This, unfortunately is something our laws already do, though not so sweepingly as the Farm Bill amendment would.

Eleven states deny at least some former criminals the right to vote for the rest of their lives, unless they can get a pardon or another official action that restores the right.

Federal law mandates a lifetime ban against public housing occupancy and receipt of Housing Choice (formerly Section 8) vouchers by people who’ve been convicted of manufacturing methamphetamine in public housing.

The same ban applies to those required to permanently register as sex offenders — a broader category than we commonly think.

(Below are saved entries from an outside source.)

Calculations on Ti replacing Al (Ti$_\text{Al}$) (next to 4 P) in Al$_3$P$_2$As (space group P3m1) (substituted fraction x = 1/12) with DFT (PBEsol) yield a net spin magnetic moment per cell of 0.997 μB and a largest single-site spin moment (m$_{max}$) of 0.710 μB.
With LAK, we obtain for Au replacing Mg (Au$_\text{Mg}$) (site 3 of 3) in Mg$_2$ZnO$_3$ (space group P$\bar{6}$m2) (substituted fraction x = 1/16) a net spin magnetic moment per cell of 1 μB and a largest single-site spin moment (m$_{max}$) of 0.485 μB.
With WC, we obtain for Au replacing Zn (Au$_\text{Zn}$) in ordered Mg$_{0.6}$Zn$_{0.4}$O (space group C2/m) (substituted fraction x = 1/6) a net spin magnetic moment per cell of 1 μB and a largest single-site spin moment (m$_{max}$) of 0.446 μB.
Calculations on La replacing Sr (La$_\text{Sr}$) in BaSrSbVO$_6$ (space group F$\bar{4}$3m) (substituted fraction x = 1/4) with DFT (PBEsol) yield a net spin magnetic moment per cell of 8.999 μB and a largest single-site spin moment (m$_{max}$) of 1.589 μB.
Calculations on Se replacing Sb (Se$_\text{Sb}$) in KHgSb (space group P6$_3$/mmc) (x_Se = 12.5%) with DFT (PBEsol) (remark: doubtful: the moment doesn't fit the electron count, so bands are partly filled on this k-mesh) yield a net spin magnetic moment per cell of 0.553 μB and a largest single-site spin moment (m$_{max}$) of 0.090 μB.
With DFT (PBE), we obtain for a neutral Na-on-Te antisite in Na2Te (space group Fm-3m) (24-atom cell) a net spin magnetic moment per cell of 0.933 μB and a largest single-site spin moment (m$_{max}$) of 0.285 μB.
With DFT (PBE), we obtain for a neutral F interstitial in GeSi3O8 (space group Cmmm) (24-atom cell) a net spin magnetic moment per cell of 1 μB and a largest single-site spin moment (m$_{max}$) of 0.525 μB.
With r2SCAN meta-GGA, we obtain for Fe replacing Zn (Fe$_\text{Zn}$) (site 3 of 5) in MgZn$_5$O$_6$ (space group Cm) (x_Fe = 6.67%) (remark: doubtful: the moment doesn't fit the electron count, so bands are partly filled on this k-mesh) a net spin magnetic moment per cell of 4.262 μB and a largest single-site spin moment (m$_{max}$) of 3.366 μB.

And, as the Farm Bill amendment’s sponsor, Senator David Vitter (R-LA) notes, there’s also a lifetime ban on food stamp eligibility for people convicted of drug felonies.

In this case, however, most states and the District of Columbia have opted out of or modified the ban, as the law allows. This is also true of a similar ban on cash assistance from the Temporary Assistance for Needy Families program.

No opt out possible in the new ban, however.

Yet the banned former felons’ income would be counted if eligible families applied for food stamps, thus reducing the benefits they could get — or the benefits they’re getting now, since the whole amendment applies to everyone ever convicted of any of the specified crimes.

So we’d be punishing people who had nothing to do with the crime — and, as another angry blogger says, creating an incentive for families to break up.

Some of the Senator’s Twitter followers unkindly noted* that he had gotten a second chance after the news broke that he’d used an “escort service” — more likely than not, a criminal offense, though not prosecuted.

And it may seem just snarky of me to mention it. But it points to opportunities for rehabilitation — forgiveness even — that I think most of us support.

The Vitter amendment will actually make staying on the straight and narrow more difficult. Surely it would be tempting for someone who’s struggled unsuccessfully to find a steady, good-paying job to commit a crime in order to put food on the table.

When the Senator introduced his amendment, he offered no justification for it, except to suggest that it responds to a “misconception that the ban is already in the law.”

And, as I said, no one spoke up to challenge it. Greg Kaufmann at The Nation suggests that we advise Senate Democrats to check Lost and Found for their spines.

If they find them, they could still modify the amendment — perhaps with an opt-out — or even better, take it out of the Farm Bill altogether.

I would hope that some of their Republican colleagues would join them.

The proposed lifetime ban flies in the face of a core principle of our criminal justice system, our multifarious interests in promoting rehabilitation and basic human values like fairness, compassion and forgiveness.

These aren’t — or shouldn’t be — partisan issues.

* The Senator has apparently purged the tweets I originally saw. So you may not find any if you click the link, though one had been tweeted again when I last looked.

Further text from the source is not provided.